### WHAT THIS TASK INVOLVES
According to the page on configuring connectivity, what must be created and deployed before you create relational connections?

Skip to main content

Configure Connectivity

This section covers the following areas around general connectivity of the Designer Cloud Powered by Trifacta platform.

Additional configuration may be required for individual connection types. For more information, see Connection Types.

Enable

The platform automatically enables connectivity to relational databases for reading in datasets and writing results back out.

Note

Relational connectivity requires the use of an encryption key file, which must be created and deployed before you create relational connections. For more information, see Create Encryption Key File in the Install Guide.

Data Service

The platform streams records from relational sources through the data service. These records are applied to transformation and sampling jobs on the Trifacta Photon running environment.

Tip

In general, you should not have to modify settings for the data service. However, if you are experiencing general performance issues or issues with specific connection types, you may experiment with settings in the data service.

For more information, see Configure Data Service in the Configuration Guide.

Relational Features

Custom SQL Query

To enhance performance of your relational datasets, you can enable the use of custom SQL queries against your relational datasources, which allows you to pre-filter your datasets before you ingest them into the platform. This feature is enabled by default, but additional configuration can be applied. See Enable Custom SQL Query.

### GIVEN RECORDS

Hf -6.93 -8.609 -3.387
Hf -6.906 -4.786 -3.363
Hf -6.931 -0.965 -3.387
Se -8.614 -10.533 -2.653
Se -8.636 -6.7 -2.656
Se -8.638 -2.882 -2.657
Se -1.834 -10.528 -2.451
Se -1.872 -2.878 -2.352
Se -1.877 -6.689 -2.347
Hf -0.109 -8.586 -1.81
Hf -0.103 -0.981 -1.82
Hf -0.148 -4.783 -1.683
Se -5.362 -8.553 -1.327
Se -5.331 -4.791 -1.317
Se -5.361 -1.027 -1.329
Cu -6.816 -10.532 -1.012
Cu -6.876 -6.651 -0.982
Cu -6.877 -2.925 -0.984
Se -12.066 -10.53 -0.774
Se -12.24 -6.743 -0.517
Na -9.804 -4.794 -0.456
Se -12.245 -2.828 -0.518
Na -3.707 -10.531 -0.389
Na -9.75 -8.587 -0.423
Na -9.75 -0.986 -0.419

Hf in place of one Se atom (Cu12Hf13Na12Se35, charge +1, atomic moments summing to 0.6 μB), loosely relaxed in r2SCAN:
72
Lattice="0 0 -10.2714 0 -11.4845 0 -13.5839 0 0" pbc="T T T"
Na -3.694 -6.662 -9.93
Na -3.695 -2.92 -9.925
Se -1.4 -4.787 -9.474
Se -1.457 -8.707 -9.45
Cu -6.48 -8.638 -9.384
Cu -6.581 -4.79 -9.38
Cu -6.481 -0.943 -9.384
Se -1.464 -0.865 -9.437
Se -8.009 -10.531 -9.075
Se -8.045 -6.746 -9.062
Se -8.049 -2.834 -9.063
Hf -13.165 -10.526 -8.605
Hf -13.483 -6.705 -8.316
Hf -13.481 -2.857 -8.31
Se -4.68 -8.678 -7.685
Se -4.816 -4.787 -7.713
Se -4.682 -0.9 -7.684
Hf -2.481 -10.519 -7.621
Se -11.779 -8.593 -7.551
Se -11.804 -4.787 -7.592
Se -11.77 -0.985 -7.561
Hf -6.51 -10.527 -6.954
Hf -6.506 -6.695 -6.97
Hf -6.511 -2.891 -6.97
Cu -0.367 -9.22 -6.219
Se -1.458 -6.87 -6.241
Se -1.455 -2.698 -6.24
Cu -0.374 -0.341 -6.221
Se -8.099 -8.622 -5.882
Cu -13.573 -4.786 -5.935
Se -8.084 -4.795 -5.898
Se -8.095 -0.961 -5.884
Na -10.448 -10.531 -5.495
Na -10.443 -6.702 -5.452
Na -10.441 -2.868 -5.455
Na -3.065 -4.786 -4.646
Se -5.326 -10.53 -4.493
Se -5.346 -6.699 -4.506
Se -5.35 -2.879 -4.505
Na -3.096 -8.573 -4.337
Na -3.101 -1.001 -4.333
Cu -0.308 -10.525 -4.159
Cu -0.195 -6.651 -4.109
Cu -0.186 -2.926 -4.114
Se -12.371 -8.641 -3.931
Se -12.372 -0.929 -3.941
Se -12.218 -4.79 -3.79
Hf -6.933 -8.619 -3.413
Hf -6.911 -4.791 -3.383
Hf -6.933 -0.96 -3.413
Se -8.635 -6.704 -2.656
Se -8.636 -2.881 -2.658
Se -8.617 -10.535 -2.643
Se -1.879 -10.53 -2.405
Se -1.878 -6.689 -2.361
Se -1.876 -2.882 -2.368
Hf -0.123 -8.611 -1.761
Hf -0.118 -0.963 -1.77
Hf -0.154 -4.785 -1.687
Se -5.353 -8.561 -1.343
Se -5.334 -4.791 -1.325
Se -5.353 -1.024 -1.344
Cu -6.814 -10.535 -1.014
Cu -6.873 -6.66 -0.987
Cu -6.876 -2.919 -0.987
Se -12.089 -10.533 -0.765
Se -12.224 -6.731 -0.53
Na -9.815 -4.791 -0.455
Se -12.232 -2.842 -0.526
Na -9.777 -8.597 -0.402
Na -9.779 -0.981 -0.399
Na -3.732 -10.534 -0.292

### TASK ANSWER
An encryption key file.